So, we know Earth is habitable (still). And, Mars was and could be. But, what about Venus?  You know, that beautifully bright starlike object that’s making a nightly curtain call in our western skies after sunset?  Yeah, that one.  It’s gorgeous to look at, but if you landed on Venus, you’d fry in an instant, if you weren’t crushed to death first by the hellishly heavy and hot atmosphere.  So, how could this volcanic, sulfurous world be habitable?  Clearly it isn’t right now, but it may have been in the past.

What early Venus could have looked like. Could it have had a water ocean? Or was it more likely a molten world with a wet atmosphere? What happened to it? Credit: J. Whatmore.

Scientists at the European Space Agency are operators for the Venus Express orbiter, which has sent back data suggesting very strongly that early Venus could have water — perhaps even an ocean of it — and may have begun its planetary life as a much more Earthlike world. The spacecraft measured the escape of molecules of hydrogen and oxygen from Venus out to space.  The rate of escape of hydrogen is roughly twice that of oxygen, and this indicates that water is the source of these escaping materials. There’s also a tracer element called deuterium that also tells scientists that water has been escaping the planet. Deuterium is a heavy form of hydrogen, and it would have more difficulty escaping the planet’s gravitational pull. The presence of large amounts of it in the upper atmosphere of Venus tells us that water has also escaped and left the deuterium behind.

It’s probably unlikely that Venus had Earthlike oceans as shown in the artist’s concept above.  If it did have standing water, those pools and/or small oceans could have been formed when comets slammed into the molten surface.  If that happened, and if conditions were right, Venus could have been habitable for a short time in its early history. If that’s true, then it begs the question of whether life could have arisen on the planet, only to be snuffed out by Venus’s subsequent changing climate.  It’s an interesting idea and one that needs to be explored more.

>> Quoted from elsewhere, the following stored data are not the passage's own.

Relaxed structures from a DFT study of a neutral Ga atom on In's site in H-covered InP(001)-2×2

They can include metastable forms and reference structures, such as a clean host or a free molecule. Learned potentials proposed many of the starting structures, and made any amorphous part.

A slab (GaH16In55P64), relaxed in r2SCAN+rVV10 with the first 28 atoms held:
136
Lattice="11.7716 0 0 0 11.7716 0 0 0 35" pbc="T T F"
H 0.703 0.703 6
H 6.588 0.703 6
H 2.24 2.24 6
H 8.126 2.24 6
H 5.183 5.183 6
H 11.069 5.183 6
H 0.703 6.588 6
H 6.588 6.588 6
H 2.24 8.126 6
H 8.126 8.126 6
H 5.183 11.069 6
H 11.069 11.069 6
P 1.472 1.472 6.929
P 7.357 1.472 6.929
P 4.414 4.414 6.929
P 10.3 4.414 6.929
P 1.472 7.357 6.929
P 7.357 7.357 6.929
P 4.414 10.3 6.929
P 10.3 10.3 6.929
In 2.943 0 8.4
In 8.829 0 8.4
In 0 2.943 8.4
In 5.886 2.943 8.4
In 2.943 5.886 8.4
In 8.829 5.886 8.4
In 0 8.829 8.4
In 5.886 8.829 8.4
P 4.41 1.505 9.872
P 10.288 1.512 9.873
P 1.505 4.41 9.873
P 7.398 4.402 9.872
P 4.402 7.398 9.873
P 10.295 7.391 9.872
P 1.512 10.288 9.872
P 7.391 10.296 9.873
In 0.032 0.031 11.301
In 5.918 0.033 11.323
In 0.033 5.918 11.323
In 5.918 5.917 11.301
In 3.01 3.009 11.37
In 8.895 3.01 11.39
In 3.009 8.895 11.39
In 8.895 8.895 11.37
P 1.508 1.507 12.779
P 7.393 1.51 12.812
P 4.476 4.474 12.824
P 1.508 7.395 12.812
P 7.394 7.393 12.779
P 10.361 10.361 12.825
P 10.361 4.476 12.854
P 4.475 10.361 12.854
In 8.877 0.046 14.289
In 2.969 0.066 14.288
In 0.065 2.969 14.287
In 5.93 2.991 14.293
In 2.992 5.931 14.288
In 8.856 5.953 14.288
In 0.044 8.877 14.29
In 5.951 8.854 14.287
P 4.437 1.538 15.764
P 10.363 1.503 15.761
P 1.541 4.438 15.757
P 7.389 4.479 15.761
P 4.479 7.387 15.76
P 10.324 7.426 15.763
P 7.424 10.325 15.757
P 1.501 10.364 15.761
In 5.929 0.04 17.178
In 8.88 2.996 17.187
In 0.046 5.927 17.174
In 2.993 8.878 17.183
In 0.043 0.045 17.278
In 2.988 2.992 17.286
In 5.934 5.932 17.279
In 8.876 8.882 17.285
P 7.405 1.514 18.626
P 10.353 4.464 18.641
P 1.518 7.401 18.627
P 4.462 10.344 18.641
P 1.51 1.519 18.772
P 4.465 4.46 18.769
P 7.401 7.41 18.772
P 10.346 10.351 18.775
In 3.033 0.003 20.17
In 8.831 0.102 20.177
In 5.977 2.933 20.168
In 11.763 3.029 20.188
In 8.93 5.901 20.17
In 2.951 5.982 20.165
In 0.089 8.822 20.167
In 5.883 8.921 20.188
P 4.541 1.431 21.644
P 7.49 4.381 21.617
P 1.453 4.537 21.634
P 1.588 10.268 21.632
P 7.322 10.44 21.647
P 10.253 1.602 21.67
P 10.426 7.335 21.657
P 4.384 7.471 21.657
In 0.041 0.035 22.907
In 2.992 2.985 22.901
In 5.95 5.912 22.899
In 8.87 8.895 22.91
In 5.942 0.058 23.325
In 8.837 3.008 23.323
In 0.065 5.922 23.295
In 2.976 8.884 23.295
P 1.529 1.501 24.29
P 4.511 4.407 24.303
P 7.421 7.387 24.289
P 10.309 10.385 24.321
P 7.305 1.617 24.915
P 10.371 4.452 24.852
P 1.517 7.407 24.858
P 4.475 10.318 24.853
Ga 5.641 3.13 25.919
In 2.964 0.307 26.009
In 0.149 2.725 26.028
In 3.263 5.844 26
In 8.808 6.16 26.023
In 6.015 8.577 26.028
In 11.546 8.969 26.033
In 9.085 0.029 26.055
P 6.632 5.075 27.066
P 2.342 3.681 27.164
P 8.14 9.6 27.195
P 0.783 11.125 27.196
P 4.002 2.202 27.392
P 5.137 6.681 27.529
P 10.983 0.904 27.563
P 9.696 8.032 27.555
H 6.931 4.652 28.384
H 2.068 3.985 28.519
H 7.793 9.908 28.533
H 1.098 10.779 28.533

A slab (GaH16In55P64), relaxed in r2SCAN+rVV10 with the first 28 atoms held:
136
Lattice="11.7716 0 0 0 11.7716 0 0 0 35" pbc="T T F"
H 0.703 0.703 6
H 6.588 0.703 6
H 2.24 2.24 6
H 8.126 2.24 6
H 5.183 5.183 6
H 11.069 5.183 6
H 0.703 6.588 6
H 6.588 6.588 6
H 2.24 8.126 6
H 8.126 8.126 6
H 5.183 11.069 6
H 11.069 11.069 6
P 1.472 1.472 6.929
P 7.357 1.472 6.929
P 4.414 4.414 6.929
P 10.3 4.414 6.929
P 1.472 7.357 6.929
P 7.357 7.357 6.929
P 4.414 10.3 6.929
P 10.3 10.3 6.929
In 2.943 0 8.4
In 8.829 0 8.4
In 0 2.943 8.4
In 5.886 2.943 8.4
In 2.943 5.886 8.4
In 8.829 5.886 8.4
In 0 8.829 8.4
In 5.886 8.829 8.4
P 4.409 1.506 9.872
P 10.289 1.512 9.873
P 1.506 4.409 9.872
P 7.396 4.404 9.873
P 4.404 7.396 9.873
P 10.295 7.391 9.872
P 1.512 10.288 9.873
P 7.392 10.295 9.872
In 0.032 0.032 11.303
In 5.918 0.032 11.32
In 0.032 5.918 11.32
In 5.918 5.917 11.307
In 3.009 3.009 11.371
In 8.894 3.01 11.388
In 3.01 8.894 11.388
In 8.895 8.895 11.371
P 1.508 1.508 12.783
P 7.394 1.508 12.808
P 4.473 4.473 12.828
P 1.508 7.393 12.808
P 7.396 7.396 12.785
P 10.361 10.361 12.826
P 10.361 4.476 12.851
P 4.476 10.361 12.851
In 8.875 0.047 14.288
In 2.973 0.064 14.288
In 0.063 2.971 14.288
In 5.929 2.985 14.29
In 2.986 5.93 14.29
In 8.862 5.953 14.29
In 0.046 8.874 14.288
In 5.952 8.86 14.29
P 4.442 1.531 15.766
P 10.361 1.503 15.76
P 1.531 4.442 15.763
P 7.389 4.475 15.752
P 4.475 7.389 15.756
P 10.334 7.422 15.766
P 7.423 10.333 15.763
P 1.504 10.361 15.757
In 5.931 0.043 17.2
In 8.876 2.995 17.184
In 0.045 5.928 17.2
In 2.992 8.878 17.185
In 0.046 0.042 17.27
In 2.988 2.991 17.275
In 5.931 5.928 17.264
In 8.88 8.882 17.275
P 7.398 1.537 18.646
P 1.537 7.398 18.646
P 10.328 4.467 18.653
P 7.404 7.403 18.748
P 4.467 10.328 18.653
P 1.516 1.515 18.759
P 4.462 4.461 18.754
P 10.35 10.349 18.766
In 3.04 0.008 20.164
In 8.834 0.099 20.163
In 5.972 2.971 20.186
In 11.769 3.029 20.163
In 8.891 5.896 20.186
In 2.983 5.982 20.185
In 0.088 8.822 20.164
In 5.886 8.879 20.185
P 4.54 1.446 21.64
P 10.256 1.609 21.642
P 1.446 4.539 21.613
P 10.419 7.325 21.64
P 1.609 10.256 21.619
P 7.326 10.419 21.613
P 7.379 4.485 21.69
P 4.485 7.38 21.714
In 0.054 0.038 22.884
In 3.017 3.034 22.891
Ga 5.941 5.923 22.913
In 8.831 8.848 22.891
In 5.947 0.032 23.276
In 8.83 3.036 23.264
In 0.06 5.918 23.276
In 3.01 8.856 23.264
P 4.548 4.547 24.208
P 7.318 7.317 24.207
P 1.532 1.534 24.261
P 10.331 10.333 24.262
P 7.407 1.523 24.822
P 10.342 4.458 24.823
P 1.524 7.404 24.823
P 4.461 10.341 24.824
In 2.92 0.304 25.99
In 0.116 2.729 25.994
In 5.688 3.091 25.965
In 3.276 5.874 25.972
In 8.773 6.177 25.965
In 5.991 8.588 25.971
In 11.561 8.945 25.991
In 9.135 11.749 25.995
P 2.284 3.724 27.121
P 8.141 9.581 27.121
P 6.648 5.217 27.181
P 0.768 11.097 27.161
P 10.981 0.884 27.527
P 3.846 2.17 27.485
P 5.088 6.776 27.544
P 9.695 8.019 27.485
H 1.976 4.09 28.453
H 6.985 4.879 28.513
H 7.775 9.889 28.453
H 1.103 10.761 28.494

A slab (GaH16In55P64), relaxed in r2SCAN+rVV10 with the first 28 atoms held:
136
Lattice="11.7716 0 0 0 11.7716 0 0 0 35" pbc="T T F"
H 0.703 0.703 6
H 6.588 0.703 6
H 2.24 2.24 6
H 8.126 2.24 6
H 5.183 5.183 6
H 11.069 5.183 6
H 0.703 6.588 6
H 6.588 6.588 6
H 2.24 8.126 6
H 8.126 8.126 6
H 5.183 11.069 6
H 11.069 11.069 6
P 1.472 1.472 6.929
P 7.357 1.472 6.929
P 4.414 4.414 6.929
P 10.3 4.414 6.929
P 1.472 7.357 6.929
P 7.357 7.357 6.929
P 4.414 10.3 6.929
P 10.3 10.3 6.929
In 2.943 0 8.4
In 8.829 0 8.4
In 0 2.943 8.4
In 5.886 2.943 8.4
In 2.943 5.886 8.4
In 8.829 5.886 8.4
In 0 8.829 8.4
In 5.886 8.829 8.4
P 4.41 1.505 9.872
P 10.287 1.513 9.873
P 1.505 4.41 9.872
P 7.399 4.401 9.873
P 4.402 7.398 9.873
P 10.296 7.39 9.872
P 1.513 10.288 9.873
P 7.39 10.296 9.872
In 0.032 0.032 11.301
In 5.918 0.031 11.323
In 0.033 5.918 11.323
In 5.918 5.917 11.301
In 3.009 3.009 11.367
In 8.895 3.009 11.395
In 3.009 8.895 11.392
In 8.895 8.895 11.367
P 1.509 1.509 12.778
P 7.392 1.506 12.814
P 4.474 4.475 12.821
P 1.508 7.394 12.813
P 7.394 7.395 12.778
P 10.36 10.36 12.821
P 10.363 4.477 12.857
P 4.476 10.361 12.857
In 8.876 0.04 14.289
In 2.97 0.069 14.288
In 0.07 2.97 14.289
In 5.925 2.989 14.289
In 2.992 5.928 14.289
In 8.857 5.957 14.288
In 0.041 8.876 14.289
In 5.954 8.854 14.289
P 4.433 1.543 15.768
P 10.364 1.501 15.754
P 1.546 4.435 15.765
P 7.386 4.478 15.75
P 4.481 7.384 15.759
P 10.321 7.432 15.768
P 7.429 10.318 15.765
P 1.498 10.367 15.755
In 5.932 0.043 17.172
In 8.877 2.994 17.172
In 0.044 5.927 17.172
In 2.991 8.88 17.172
In 0.042 0.046 17.274
In 2.991 2.993 17.306
In 5.935 5.925 17.275
In 8.877 8.879 17.306
P 7.406 1.521 18.62
P 10.344 4.459 18.627
P 1.518 7.404 18.618
P 4.461 10.347 18.625
P 1.495 1.521 18.78
P 4.484 4.458 18.786
P 7.407 7.381 18.78
P 10.344 10.37 18.786
In 3.036 0.006 20.158
In 8.832 0.132 20.19
In 6.007 2.935 20.191
In 11.735 3.031 20.19
In 8.927 5.86 20.191
In 2.952 5.988 20.156
In 0.09 8.826 20.157
In 5.88 8.91 20.157
P 4.537 1.44 21.632
P 1.44 4.541 21.606
P 10.425 7.328 21.632
P 4.396 7.469 21.64
P 1.586 10.279 21.616
P 7.324 10.425 21.606
P 10.196 1.669 21.723
P 7.557 4.307 21.701
In 0.031 0.061 22.877
In 2.98 3 22.876
In 5.966 5.898 22.878
In 8.866 8.885 22.876
In 5.968 0.056 23.271
Ga 8.865 3.001 23.254
In 0.036 5.896 23.271
In 2.978 8.887 23.278
P 1.527 1.508 24.263
P 4.451 4.473 24.264
P 7.391 7.414 24.263
P 10.356 10.338 24.264
P 7.487 1.606 24.721
P 10.259 4.378 24.722
P 1.507 7.389 24.827
P 4.476 10.358 24.827
In 9.14 -0.001 25.959
In 2.92 0.301 26.002
In 0.094 2.724 25.959
In 5.699 3.067 25.958
In 3.247 5.864 26.008
In 8.797 6.166 25.958
In 6 8.617 26.007
In 11.564 8.945 26.002
P 2.262 3.703 27.139
P 8.162 9.603 27.139
P 6.654 5.211 27.154
P 0.761 11.104 27.166
P 10.971 0.893 27.516
P 3.844 2.158 27.5
P 5.096 6.768 27.536
P 9.706 8.02 27.499
H 1.932 4.023 28.477
H 6.995 4.869 28.484
H 7.841 9.932 28.477
H 1.088 10.777 28.504

A slab (GaH16In55P64), relaxed in r2SCAN+rVV10 with the first 28 atoms held:
136
Lattice="11.7716 0 0 0 11.7716 0 0 0 35" pbc="T T F"
H 0.703 0.703 6
H 6.588 0.703 6
H 2.24 2.24 6
H 8.126 2.24 6
H 5.183 5.183 6
H 11.069 5.183 6
H 0.703 6.588 6
H 6.588 6.588 6
H 2.24 8.126 6
H 8.126 8.126 6
H 5.183 11.069 6
H 11.069 11.069 6
P 1.472 1.472 6.929
P 7.357 1.472 6.929
P 4.414 4.414 6.929
P 10.3 4.414 6.929
P 1.472 7.357 6.929
P 7.357 7.357 6.929
P 4.414 10.3 6.929
P 10.3 10.3 6.929
In 2.943 0 8.4
In 8.829 0 8.4
In 0 2.943 8.4
In 5.886 2.943 8.4
In 2.943 5.886 8.4
In 8.829 5.886 8.4
In 0 8.829 8.4
In 5.886 8.829 8.4
P 4.408 1.504 9.874
P 10.288 1.513 9.871
P 1.505 4.409 9.871
P 7.399 4.404 9.874
P 4.403 7.398 9.871
P 10.295 7.39 9.874
P 1.513 10.288 9.873
P 7.391 10.295 9.871
In 0.031 0.034 11.301
In 5.917 0.028 11.323
In 0.033 5.916 11.323
In 5.919 5.922 11.302
In 3.004 3.007 11.371
In 8.899 3.011 11.39
In 3.011 8.894 11.39
In 8.893 8.895 11.37
P 1.5 1.51 12.786
P 7.395 1.508 12.803
P 4.474 4.476 12.817
P 1.511 7.392 12.809
P 7.391 7.401 12.786
P 10.359 10.363 12.821
P 10.368 4.472 12.859
P 4.478 10.354 12.859
In 8.875 0.047 14.285
In 2.969 0.065 14.282
In 0.064 2.968 14.309
In 5.93 2.99 14.277
In 2.994 5.929 14.286
In 8.858 5.953 14.283
In 0.044 8.876 14.28
In 5.952 8.856 14.309
P 4.441 1.54 15.747
P 7.387 4.475 15.744
P 1.5 10.361 15.75
P 10.341 1.505 15.775
P 1.56 4.433 15.77
P 4.483 7.367 15.773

However, the more likely scenario is that the newborn Venus had no oceans, but sported a very wet atmosphere overlying the molten surface.  Over time, sunlight broke the water molecules into hydrogen and oxygen (a process known as “photodissociation”). The newly freed gases fled to space, leaving behind the deuterium. The escape process cooled things down enough, and the surface cooled.

There’s still a lot of “ifs” in these scenarios, but the evidence for water (past and present) is strong, based on the Venus Express data.  It’s a good hint that the Venus we see today — hot, arid, miserable, and volcanic — wasn’t always this way.  And, it adds more to our store of knowledge about just when a planet can be habitable in its history — provided the conditions are right.